The planet is on fire. Never before has the human race been in more danger, or so ho-hum about doing anything about it. If you’re one of the Frightened screaming about it from the roof tops, a new study says you might want to change your tactics.
Researchers at Georgia State University surveyed almost 2,000 people to find out what messages people best responded to. Some of those people saw messages involving things you could do as an individual about climate change, while others saw a message about policy changes instead.
After viewing these messages, the people being surveyed were asked about their thoughts on climate change. The people who read messages about policy were more likely to believe that humans are responsible for climate change, and also to be supportive of both policy changes and individual action.

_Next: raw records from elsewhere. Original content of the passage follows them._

# Surrogate-model predictions (not calculations)

[an ML model of a dielectric-dependent hybrid+SOC] β-Al1.25In0.5Ga0.25O3/β-Al1.25In0.25Ga0.5O3 heterostructure on β-Al0.25In0.25Ga1.5O3(010) (remark: this method failed a lab check): valence band discontinuity ΔEv (positive if higher in β-Al1.25In0.5Ga0.25O3) = -0.02 eV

Estimates, from a fitted model

For each compound: ML-estimated Debye temperature [K]; ML-estimated α_L [10⁻⁶/K]; ML-estimated polycrystalline shear modulus [gigapascals]; ML-estimated room-temperature thermal conductivity [W/(m K)]
S₀.₉₉O₀.₀₁ (space group C2/c): 181, 33, 5.7, 2.03
Ni₀.₂₆Rh₀.₇₄: 464, 10, 122, 97
Li2MgAl: 442, 29, 22.2, 62
RhBr₃ (space group Pmmn): 152, 24, 11.5, 2.05
NbCoTe₁.₈Se₀.₂: 211, 14, 27.2, 1.81
TaSe₁.₆₃Te₀.₃₇: 178, 11, 25.9, 4.68
ZrGePt2O8: 464, 4.2, 90, 10.2
IrGa₁₂Tb₄: 326, 15, 56, 18.1
Y2Er: 209, 10, 25.8, 10.4
Y₆Ni₂.₂₇Al₀.₇₃: 238, 14, 21.7, 1.65
As0.15P0.85: 291, 9, 22.1, 12.2
NiMg₃: 380, 19, 27.3, 62
Sn₁₂Bi₄La: 160, 17, 18.9, 8.9
Zn₀.₁₇₈₅Hg₀.₅₃₅₅Ga₀.₁₉₅S: 202, 7.0, 20.9, 0.77
Na₂BAs: 291, 28, 16.1, 4.02
Al0.909Fe0.101Co0.495Cu0.495: 489, 13, 80, 17.4
TlSb₂: 133, 17, 14.0, 5.1
S₀.₂₅Ni₄.₇₅Sb₂: 311, 15, 52, 15.5
CeY0.2Pt0.8Sn2: 222, 14, 37.5, 3.81
Cr₂SrP₂: 345, 15, 40.5, 18.5
SrSi2(BSe4)2: 224, 13, 17.0, 1.05
Ru₄AgCe: 247, 8, 50, 11.2
Nb₀.₈Co₀.₉₇SbRu₀.₀₃: 362, 9, 72, 5.4
Cu₅In₈: 229, 20, 29.0, 72
Mo₆Sc₆C (space group Fd3̄m): 321, 7.1, 48.5, 9.5
Cu₂Ru₆Tm₃: 280, 10, 61, 18.3
Te3P2: 176, 18, 17.2, 1.65
Tl₂Co₂Na₂S₅: 196, 20, 13.7, 1.01
Pt₄MgLu: 251, 10, 75, 14.2
Mg0.6Pb0.4: 197, 23, 16.9, 11.9
HfNbSe: 289, 10, 63, 10.4
Y₃Rh₀.₉₂Ir₀.₀₈Ge: 249, 12, 33.6, 1.21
Surrogate-model predictions for possibly hypothetical materials (not first-principles results)

According to ML-r2SCAN, with HSE06's ε∞, rhombohedral C₁₂H₁₂CrO₆ (R3) has a static dielectric constant κ of 3.73.

At the ML-r2SCAN and r2SCAN+rVV10 level, tetragonal BaLaS₂F (P4/mmm) shows a static dielectric constant κ of 28.5.

At the ML-r²SCAN level, rhombohedral CsRb₂Sc₂AlF₁₂ (R3̄) shows a static dielectric constant κ of 6.7.

At the ML-PBE0 level, monoclinic potassium rubidium beryllium oxide K₇RbBe₄O₈ (P2₁/c) shows a static dielectric constant κ of 8.4.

Compound; Space group; Theory; Remark; Result
La4Co4IrRh17; R3m; ML-r2SCAN; probably metallic, and in good metals electrons carry most of the heat; minimum lattice thermal conductivity 0.8 W/(m K)
BaY₃Cr₂SbO₁₁; I4/mmm; ML-r2SCAN+U shifted to the HSE06 gap; -; refractive index at 589 nm (along c) 2.1
ZrMn₂; R3̄m; ML-r2SCAN; -; reflectance (650 nm) 56 %
Co2PdP3; P4/mmm; ML-r2SCAN; probably metallic, and in good metals electrons carry most of the heat; minimum lattice thermal conductivity 1.2 W/(m K)
TaRuZn₂; P4mm; ML-r2SCAN; -; resistivity times mean free path 16 ×10⁻¹⁶ Ω m²
Cr₂Nb₅; P4/mbm; ML-r2SCAN; -; interband ε2 (1 eV) 42
amorphous Si62Ga22Zr16 oxide; -; ML-r2SCAN with HSE06's shift; "a learned potential made the glass; this method failed a lab check"; refractive index at 633 nm 1.63
Ir4ZnIn3; P4/mmm; ML-r2SCAN; -; reflectance (633 nm) 52 %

The respondents didn’t seem to care much whether these messages came from a scientist or not. What did matter was the type of message. While no one liked messages about self sacrifice for the planet, conservatives responded most negatively.
Why It Matters
If you care about the planet, it’s natural to want to do something about it and also to tell others. It’s also natural to look at other people and judge how they stack up. This judgement of self and others even has a name, “Ecopiety,” coined by author Sarah McFarland Taylor.
The problem with ecopiety is that it is both misleading and potentially harmful. When we recycle our soda cans or bike to work instead of take our car, we may fall into the trap of thinking that these things alone can save the planet without any radical shift in infrastructure.
Unfortunately, even if you were able to completely eliminate your carbon footprint, it wouldn’t make a noticeable dent in current carbon emissions. Big picture, only changes in policy itself will make decarbonizing possible.
Is there any place for personal change at all?
Yet in light of this study, should we even have them? Will we accidentally discourage people from talking about policy change by showing them articles on personal change?
We believe these are great articles–for those who want them and decide to read about it on their own. The difference is that if you click on these articles, you’ve decided for yourself that you want to make changes and are interested in learning how to do that.
Those who aren’t aware of the climate crisis, or who are not interested, probably wouldn’t enjoy our articles being forced on them. It’s the difference between picking up a copy of Good Housekeeping for yourself, and having your in-laws critique your cleaning skills while over for a Holiday dinner.
Yet, if we are to tackle this global crisis, we need everyone onboard with it. That includes people who run oil rigs, dig for coal, plant crops, or simply exist in this world.
The bottom line
When approaching the topic of climate change, discussing policy changes may be the best way to break the ice. After all, nobody likes to be bossed around, guilt tripped, or told what to do.
It’s not just Climate Deniers and the uninformed who can suffer from constant advice to help the planet. Even those who are actively trying to reduce their impact can be hurt by a checklist of things they haven’t fixed yet–especially if that check list comes with a good dose of shame.
Being told you are not an environmentalist if you don’t have solar panels strapped to your roof or because you haven’t radically changed your diet is hurtful. If your efforts are going to be shamed no matter what you do, why try at all?
Deciding whether to make changes in your own life to help the environment is a matter of personal choice. Even if a single action isn’t enough to change the fate of the planet, it matters. We should value everyone for their efforts, no matter what, and not spend our time shaming or devaluing others.
We should also make an effort to bring our focus as environmentalists on what matters most. Making changes to policy that will bring carbon emissions down.